Artificial intelligence

Artificial intelligence


The ability of a computer or other machine to perform actions thought to require intelligence. Among these actions are logical deduction and inference, creativity, the ability to make decisions based on past experience or insufficient or conflicting information, and the ability to understand spoken language.
Did You Know? One laboratory devoted to research on artificial intelligence explains what they do: "Our goal is to understand the nature of intelligence and to engineer systems that exhibit intelligence." You may think of a computer as smart, but it is actually just following directions very fast. A truly intelligent device would be more flexible and would engage in the kind of "thinking" that people really do. An example is vision. A network of sensors combined with systems for interpreting the data may produce the kind of pattern recognition that we take for granted as seeing and understanding what we see.
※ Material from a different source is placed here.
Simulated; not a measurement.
{"formula": "Sr2Pt8Ge", "space_group": "Amm2", "property": "orbital make-up of the electronic states", "method": {"name": "r²SCAN, with Löwdin's projections of the states", "program": "our DFT code", "known_error": "In our tests on 61 crystals, our DFT code and VASP agreed within 0.05 eV on a centre and 1 point on a share nine times in ten, but another choice of orbitals often changes a share by 10 to 60% of itself, and typically moves a centre by 0.1 eV, or by 0.3 for an early metal's d and 0.7 for a metal's p."}, "notes": ["Our DFT code projects the states on free atoms' orbitals, made orthogonal by Löwdin's method, and our own script averages over energy, so counts and shares are approximate.", "A shell's centre is the mean energy of the middle 80% of its filled states, over all its element's atoms, and its marks are the means around their 10% and 90% points. Its count includes its share of the bonds, so a formally empty shell has one too.", "Energies are from the Fermi level, and states are counted down to −12 eV, or −17 for Ge 4s and Ge 4p. A shell may have gaps between its marks, so its centre is a mean and needn't be a level. Weight in a distant band can pull a mark far out, and the centre too.", "Densities of states are of both spins, and are converged to about 5%, except beside narrow peaks and in dips. Those at the Fermi level are averaged over about 0.1 eV, so beside a steep edge they take in its tail.", "The rest of the states lies in shells that aren't named, such as most elements' outer s, or in no orbital, as between the atoms. Most metals' empty p shells aren't projected on, so their neighbours' counts and shares take in part of that weight.", "The empty d shell of Sr is projected on for the shares, and not for the counts.", "The d shell of Sr is wide enough to take in part of the neighbours' states, so its weight at the Fermi level can be too high.", "These states are calculated without spin–orbit coupling, which would split Pt 5d."], "structure": {"cell": {"a": 4.245, "b": 17.885, "c": 5.524}, "sites": [["Sr", "4d", 0, 0.1217, 0], ["Pt", "2a", 0, 0, 0.4974], ["Pt", "2b", 0.5, 0, 0.1614], ["Pt", "4d", 0, 0.2017, 0.4979], ["Pt", "4e", 0.5, 0.1131, 0.4968], ["Pt", "4e", 0.5, 0.2496, 0.7469], ["Ge", "2b", 0.5, 0, 0.7379]], "relaxed_in": "r²SCAN", "starting_structure": "a guess, made by putting other elements into another crystal's structure, and relaxing or resizing it with learned potentials"}, "values": {"filled_shells": {"Pt 5d": {"electrons_per_atom": 9.1, "centre_eV": -3.02, "lower_mark_eV": -5.3, "upper_mark_eV": -1.0}, "Ge 4s": {"electrons_per_atom": 1.4, "centre_eV": -9.5, "lower_mark_eV": -10.7, "upper_mark_eV": -3.7}, "Ge 4p": {"electrons_per_atom": 2.9, "centre_eV": -4.02, "lower_mark_eV": -6.4, "upper_mark_eV": -0.9}}, "states_at_the_fermi_level_per_eV_per_atom": 0.48, "mean_states_per_eV_per_atom_in_ranges_from_the_fermi_level": {"−1.5 to 0 eV": 1.01, "−0.3 to 0 eV": 0.56, "0 to 0.3 eV": 0.43, "0 to 1.5 eV": 0.36}, "shares_at_the_fermi_level_percent": {"Pt 5d": 73, "Ge 4p": 5, "Sr 4d": 5, "Ge 4s": 1, "the rest": 16}, "states_at_the_fermi_level_per_eV_per_atom_of_its_element": {"Sr 4d": 0.13, "Pt 5d": 0.49, "Ge 4s": 0.033, "Ge 4p": 0.27}}, "ground_state": {"method": "r²SCAN", "program": "our DFT code", "energy_above_hull_meV_per_atom": 0, "magnetic_order": "none"}, "notes_on_the_results": {"notes": ["Within 1.5 eV of the Fermi level the density of states, per eV and atom and averaged over about 0.1 eV, is highest (1.75) at the lower end of that range. Within 1.5 eV of the Fermi level it is lowest (0.28) at +0.90 eV."]}, "run_times": {"this_property": ["Our DFT code, r²SCAN single point with density of states, 2 runs (11 atoms, 441 k-points, 2,704-point k-mesh for the density of states): 1.7 to 2.0 min each on 16 vCPUs (AMD EPYC).", "Of these, the runs added for the analysis of the shells (methods run: r²SCAN) used 33 vCPU-minutes.", "Of these, the runs added for the analysis of the Fermi level (methods run: r²SCAN) used 27 vCPU-minutes.", "A calculation may also rest on runs that weren't added for it."]}}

In fact, developing software that can recognize subtle differences in objects (such as those we perceive in the faces of two people) is very difficult. Differences that we can perceive without deliberate effort require massive amounts of data and careful guidelines for a system of artificial intelligence to recognize. Computers are necessary to artificial intelligence because they allow researchers to manage all the data needed to try to imitate true intelligence. The attempt to create artificial intelligence should lead to a better understanding of the human brain. After all, you can't copy it if you don't know how it works.